At the opening ceremony the Permanent Secretary of the Ministry of Police, National Security and Correctional Services, Ms Karen Galokale, said the establishment of the Post would further strengthen the partnership between the RSIPF, the Isabel Provincial Government, and the Kia community.
The new Kia Police Post comprises of an office building and residential building for the single officer that will be manning the Post.
The concept of the building, consisting of both an office and accommodation for the resident community based police officer, was the basis of planning and the model for police posts that I raised in 1997 when, as the then Commissioner of Police, I called for the construction of similar police posts throughout the provinces to support my policy of community policing.
One of the very first communities to construct their own police post was the one at Loina in Malaita and I attended the opening ceremony along with the then Premier of Malaita province and community leaders.
It wasn’t long after the opening of the Loina Police Post that the reconstructed Police Post was opened at White River, built entirely from scratch by the very able members of the RSIP Maintenance personnel, under the command of Inspector P. Matoko, BEM. The funds for the re-construction had been given by the then resident New Zealand and British High Commissioners, following a joint appeal.
Another post followed at Point Cruz and subsequently plans were given to me by the Honiara Chinese community intent on building a Police Post in China Town.
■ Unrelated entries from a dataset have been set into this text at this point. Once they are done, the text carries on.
Properties predicted by machine learning for possibly hypothetical materials

ML-r2SCAN with HSE06's shift run on non-crystalline 59.8SnO2-31.5MgO-8.7Ga2O3 (mol%) (remark: a learned potential made the glass; this method failed a lab check) finished: optical constant n at 633 nm = 1.959
ML-r2SCAN with HSE06's shift run on amorphous Sn72N28 oxide (remark: a learned potential made the glass; this method failed a lab check) finished: optical constant n at 633 nm = 2.011
ML-r2SCAN with HSE06's shift run on non-crystalline Fe65N35 (ρ = 2.853 g/cm³) (remark: a learned potential made the glass; this method failed a lab check) finished: optical constant n at 633 nm = 2.66
ML-r2SCAN with HSE06's shift run on amorphous Zn49S27Ga24 oxide (remark: a learned potential made the glass; this method failed a lab check) finished: optical constant n at 633 nm = 1.770
ML-r2SCAN with HSE06's shift run on amorphous Y75Zr25 oxide (remark: a learned potential made the glass; this method failed a lab check) finished: optical constant n at 633 nm = 2.033
ML-r2SCAN with HSE06's shift run on non-crystalline 76.5GeO2-23.5Nb2O5 (mol%) (remark: a learned potential made the glass; this method failed a lab check) finished: optical constant n at 633 nm = 1.821
ML-r2SCAN with HSE06's shift run on non-crystalline 47B2O3-38Ta2O5-15La2O3 (mol%) (remark: a learned potential made the glass; this method failed a lab check) finished: optical constant n at 633 nm = 1.875
ML-r2SCAN with HSE06's shift run on non-crystalline 71TiO2-22HfO2-7ZrO2 (mol%) (remark: a learned potential made the glass; this method failed a lab check) finished: optical constant n at 633 nm = 2.338
ML-r2SCAN with HSE06's shift run on non-crystalline Si0.67Ca0.33O0.942N0.485 (remark: a learned potential made the glass; this method failed a lab check) finished: optical constant n at 633 nm = 1.753
ML-r2SCAN with HSE06's shift run on non-crystalline 65.8SiO2-26.6Y2O3-7.6CaO (mol%) (remark: a learned potential made the glass; this method failed a lab check) finished: optical constant n at 633 nm = 1.731
ML-r2SCAN with HSE06's shift run on non-crystalline 81.1WO3-13.7TiO2-5.3Ta2O5 (mol%) (remark: a learned potential made the glass; this method failed a lab check) finished: optical constant n at 633 nm = 1.955
ML-r2SCAN with HSE06's shift run on amorphous Al59Lu36Si5 oxide (remark: a learned potential made the glass; this method failed a lab check) finished: optical constant n at 633 nm = 1.776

Unfortunately, that proposed development did not materialise before the onset of the “troubles’ caused civil conflict.
My ideas in re-shaping the RSIP in 1997 began with a tiered approach and with a wide distribution of first line policing services provided by stationing community police officers in what I envisaged to be neighbourhood police posts.
That policing model, had the Solomon Islands Government (SIAC) had the money (and it has to be recalled the government had a massive US2 million debt on assuming office in August 1997), would have seen community constables supporting village chiefs in exercising their traditional authority, provide early warning of any security problems and thereby facilitate a quick and early response to incident reports.
The idea was that the provincial neighbourhood police posts would be supported by regular patrols from provincial headquarters or by personnel of the then NRSF.
As I reflect on those early years (1997-1999) and the policing model of community policing that is only now being reintroduced following the advent of the Regional Assistance Mission to the Solomon Islands (RAMSI) and more money available in the SIG’s coffers, I can only say ‘better late than never’ but nevertheless greatly welcome the tangible signs of development in furthering the RSIPF’s community policing policy.